Now let’s find out how to make Axlsx set that attribute the way we want. The gem is listed in my Gemfile
so I open it using VISUAL=subl bundle open axlsx
(I even have an alias, bopen='VISUAL=subl bundle open'
) and start looking. Searching for summaryBelow
yields two files that belong to the test suite but nothing more. But having used axlsx
for a while, I know that it has never made me use any CamelCase identifiers (it’s a Ruby library through and through) and it’s a small leap to instead search for summary_below
. This points to an OutlinePr
class, which (as a search reveals) is only ever used by the SheetPr
class, which mimics the structure we saw in the XML file.

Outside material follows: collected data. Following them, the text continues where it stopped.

With GGA-PBEsol, we obtain for a slab model of the (001) surface of Hf₄VC₅ (roughly 11 Å in thickness, a {100} face of the cubic parent, outermost carbon substituted with silicon) a WF of 4.32 eV.
Calculations on a FeCo₂Al₈(001) slab (space group Immm) (film 15.9 angstroms in thickness) with LDA (remark: not the ground state; doubtful) yield a WF of 4.44 eV.
Calculations on GdNi₇O₁₂ (space group Im-3) with HSE yield an electronic density of states near the Fermi level (within about 0.4 eV) of 0.111 states/eV per atom, a spin polarization near the Fermi level of 100 % and a maximum site-projected spin moment of 6.986 μ_B.
With r²SCAN, we obtain for a slab model of the (001) surface of LaPdGe₂ (~9 Å thick) an electronic density of states near the Fermi level (within about 0.2 eV) of 0.438 states/eV per atom.
Calculations on the (010) surface of InHBr (space group C2/m) (13.1 Å film) with HSE yield a theoretical lowest direct bandgap of 2.882 eV.
With SCAN, we obtain for the (100) surface of K2HOBr (space group P21/m) (12.6 Å film) an ionisation energy of 4.69 eV.
With GGA-PBEsol, we obtain for Pd5Au (space group C2/m) an electronic density of states near the Fermi level (within about 0.2 eV) of 1.809 states/eV per atom, a polycrystalline shear modulus in the Voigt-Reuss-Hill approximation of 50.89 GPa, a Young's modulus (Voigt–Reuss–Hill average) of 140.7 GPa, a Poisson's ratio (Voigt–Reuss–Hill average) of 0.383, an aggregate compressional wave velocity V_P of 4.451 km/s and an aggregate shear-wave velocity V_S of 1.941 km/s.
Calculations on Ni₄ZnAl (space group C2/m) with PET-OMat-S (machine-learned potential) yield a lowest ω_opt(Γ) (< 0 if imaginary) of 105.7 cm-1.
Calculations on Cr₃Ru (space group P4/mmm) with GGA-PBEsol yield an electronic density of states near the Fermi level (within about 0.2 eV) of 1.015 states/eV per atom, a mean Fermi velocity ⟨v_F⟩ of 3.161 10⁵ m/s, a spin polarization near the Fermi level of 12.65 %, a polycrystalline shear modulus in the Voigt-Reuss-Hill approximation of 128.8 GPa, a Young's modulus (Voigt–Reuss–Hill average) of 334.6 GPa and an elastic stiffness c11 of 484.8 GPa.
With MACE-MPA-0 (machine-learned potential), we obtain for Cu6BiSbTe8 (space group Amm2) a polycrystalline shear modulus in the Voigt-Reuss-Hill approximation of 9.71 GPa, a Young's modulus (Voigt–Reuss–Hill average) of 27.05 GPa, a maximum zone-centre phonon frequency ω_max of the modelled cell of 165.5 cm-1, a mixing enthalpy with respect to I-42m Cu₃BiTe₄ and I-42m Cu₃SbTe₄ of 0.814 meV per atom, a Poisson's ratio (Voigt–Reuss–Hill average) of 0.393 and an aggregate compressional wave velocity V_P of 2.984 km/s.
Calculations on a laurionite-type SrHOI(010) slab (film 10.5 angstroms in thickness) with GGA-PBEsol yield an E_surf of 0.48 J/m².
With r²SCAN, we obtain for In₃AlSb₂As₂ (space group Amm2) a formation enthalpy of -0.30 eV atom⁻¹.
Calculations on a WRu₃(100) slab (space group I4/mmm) (film 5.7 angstroms in thickness) with r²SCAN yield a WF of 4.78 eV.
Calculations on P substituting for O (site 1 of 2) in YLu2ScO6 (space group R3) (1 in 24) with HSE yield a theoretical maximum bandgap in the neighbourhood of the Fermi energy of 2.555 eV, a theoretical energy gap between occupied and unoccupied states of 1.572 eV, a total spin magnetic moment of the cell of 1 μ_B and a maximum site-projected spin moment of 0.456 μ_B.
Calculations on a ScPdAuZn(110) slab (space group F-43m) (film 9.0 angstroms in thickness) with r2SCAN+D3(BJ) yield an E_surf of 1.55 J/m².
Calculations on A15 V₃Al with r²SCAN yield a magnetic moment per atom of 0.45 μ_B/atom.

Calculated properties

With MACE-MPA-0 (machine-learned potential), we obtain for Nb2TaCN2 (space group Amm2) a volume per atom of 11.2 Å³/atom.
With SevenNet-0 (machine-learned potential), we obtain for tetragonal Ga3SbS4 (space group No. 139) a volume per atom of 21.4 Å³/atom.
With LDA, we obtain for trigonal antimony triiodide a volume per atom of 38.9 Å³/atom. In experiments on SbI3 (R-3), the volume is 42.20 Å³/atom (diffraction).
Calculations on Na2MoO4 (space group Fd-3m) with r2SCAN yield a volume per atom of 13.3 Å³/atom. Experiment gives it a volume of 13.50 Å³/atom (298 K, diffraction).
With PBEsol, we obtain for orthorhombic InGaSb2 (space group No. 31) a volume per atom of 31.4 Å³/atom.
With PBE, we obtain for anhydrite-type NaO4Cl a volume per atom of 14.3 Å³/atom. Measurements on NaO4Cl (Cmcm) find a volume of 13.58 Å³/atom (diffraction).
With PBEsol, we obtain for trigonal Al6AsP2Sb3 (space group No. 157) a volume per atom of 25.0 Å³/atom.
Calculations on orthorhombic ZrTiN (space group No. 31) with LDA yield a volume per atom of 13.6 Å³/atom.
Calculations on trigonal AgAu3 (space group No. 164) with LDA yield a volume per atom of 16.4 Å³/atom.
Calculations on monoclinic Sn3GeS8 (space group No. 10) with PET-OMAD-S+D3(BJ) (machine-learned potential) yield a volume per atom of 20.3 Å³/atom.
With MACE-MPA-0 (machine-learned potential), we obtain for orthorhombic cadmium antimonide (CdSb) (space group No. 61) a volume per atom of 30.3 Å³/atom. Measurements on CdSb (Pbca) find a volume of 28.46 Å³/atom (diffraction).
With PBE, we obtain for rock salt sodium iodide a volume per atom of 34.8 Å³/atom. When NaI (Fm-3m) is measured, the volume is 33.90 Å³/atom (diffraction).
With r2SCAN, we obtain for monoclinic SiGeN2O (space group No. 4) a volume per atom of 12.8 Å³/atom.
With PET-OMat-S (machine-learned potential), we obtain for B3 zinc oxide a volume per atom of 12.4 Å³/atom. Experimentally, ZnO (P63mc) has a volume of 11.80 Å³/atom (diffraction).
Calculations on InGaP2 (space group Pmc21) with PBE yield a volume per atom of 23.5 Å³/atom.
With PBE+D3(BJ), we obtain for orthorhombic GaTeCl (space group No. 58) a volume per atom of 28.3 Å³/atom. Experimentally, GaTeCl (Pnnm) has a volume of 28.80 Å³/atom (diffraction).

Computed values

Compound  Symmetry  Case  Method  Remark  Volume [Å³ per atom]  measured
Nb2Fe3Al  #123  -  PET-OMat-S (machine-learned potential)  -  14  -
CsRbLa2O4  #187  under uniaxial strain of -1% in the [1-100] direction  r²SCAN  -  20  -
ZrTi5Fe4Cu2  #139  -  MACE-MPA-0 (machine-learned potential)  -  14  -
SrCaPb  Pnma  -  DFT-LDA  -  33  volume = 35.84 Å³/atom (diffraction)
Y6In3O2  #139  under biaxial strain of +1.6% in the (001) plane  GGA-PBEsol  -  24  -
yuanjiangite (SnAu)  -  -  HSE  -  23  volume = 22.35 Å³/atom (diffraction)
Ag8Li  P-3m1  -0.75% uniaxial strain along [0001]  CHGNet 0.3.0 (machine-learned potential)  -  18  -
Zr3InN2  P63/mmc  at 12 GPa  GGA-PBEsol  -  14  -
niobium monosulfide (NbS)  #187  under biaxial strain of +1.5% in the (0001) plane  GGA-PBEsol  -  15  unstrained NbS (P-6m2): volume = 15.55 Å³/atom (diffraction)
BaSrFe2O6  P4/mmm  spins parallel  GGA-PBEsol  -  11  -
RbRuS2  #15  at 3 GPa  r²SCAN  -  24  -
Zr2TiWSi4  Pm  +2.25% biaxial strain in the (001) plane  r²SCAN  -  16  -
ordered Sn0.2Si0.8  #141  -  GFN1-xTB (tight binding)  -  24  -
Fe2Co3Ge  #164  -  DFT-LDA  -  11  -
beta-oxygen  #166  -  r2SCAN+D3(BJ)  doubtful  17  -
BaCu2TiS4  #23  at 1.5 GPa  GGA-PBEsol  -  21  -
Calculated properties

- B2 CoFe [#221]: DFT-PBE electronic density of states near the Fermi level (within about 0.2 eV) 0.720 states/eV per atom, Fermi-surface average of vF 3.878 10⁵ m/s, DOS spin polarization near EF -56.55 %, largest local magnetic moment (spin contribution) 2.750 μ_B; vs experiment: ordered moment 3.05 μB (ordered CsCl type, for Fe, approximate)
- AlGaMn2 [#47], ↑↓↑↓ spin stacking of (100) planes: DFT-r2SCAN electronic density of states near the Fermi level (within about 0.4 eV) 0.654 states/eV per atom, largest local magnetic moment (spin contribution) 3.123 μ_B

Formula	Symmetry	Functional	Static dielectric constant ε_0
Mg3(BO3)(OH)2F	P21/m	r²SCAN+rVV10	6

First-principles data

When ordered Cd0.6Hg0.2Zn0.2Se (space group Cm, No. 8) is calculated with GLLB-SC, the hole effective mass (harmonic mean over directions) is 0.186 m_e.
We ran r2SCAN+rVV10 on a sheet of Sn3S2Se4 (space group Cm) (1 layer) and found that its hole effective mass (harmonic mean over directions) is 0.426 m_e.
When ordered Mg0.5Zn0.5Se (space group R3m, No. 160) is calculated with PBE+D3, the hole effective mass (harmonic mean over directions) is 0.321 m_e, the VRH shear modulus G is 19.29 GPa, the E_Hill is 52.01 GPa, the C11 is 89.36 GPa and the C12 is 43.51 GPa.
When ordered In0.25Ga0.75Te0.5Se0.25S0.25 (space group Cm, No. 8) is calculated with r2SCAN+D3(BJ), the hole effective mass (harmonic mean over directions) is 0.366 m_e and the ΔE_mix vs. Cm In4Te2SeS and Cm Ga4Te2SeS is 41.20 meV per atom.
When a two-dimensional (2D) nanosheet of aurous iodide (space group P42/ncm, No. 138) (2-layer) is calculated with rVV10, the hole effective mass (harmonic mean over directions) is 0.363 m_e.
When a two-dimensional (2D) nanosheet of ordered Mo0.75W0.25Se1.5Te0.5 is calculated with PBE, the hole effective mass (harmonic mean over directions) is 0.596 m_e.
When indium aluminum sulfide (InAlS3) (space group R3c, No. 161) is calculated with PBE, the hole effective mass (harmonic mean over directions) is 0.688 m_e, the VRH shear modulus G is 36.55 GPa, the E_Hill is 95.35 GPa, the C11 is 143.3 GPa and the C12 is 66.90 GPa.
We ran PBE on Li4NF (space group I41/a, No. 88) (remark: doubtful) and found that its hole effective mass (harmonic mean over directions) is 4.289 m_e.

SheetPr
in its turn is only used by the Worksheet
class, and now we have enough information to string this together:
xls(name: "sums_above.xlsx") do |sheet|
sheet.add_row [
"Sums:", "=SUM(B2:B4)", "=SUM(C2:C4)", "=SUM(D2:D4)",
]
sheet.add_row ["Lorem ipsum", 123, 234, 345]
sheet.add_row ["Lorem ipsum", 321, 432, 543]
sheet.add_row ["Lorem ipsum", 345, 456, 567]
sheet.outline_level_rows(1, 3, 1, false)
sheet.sheet_pr.outline_pr.summary_below = false
end
We run it, and it works!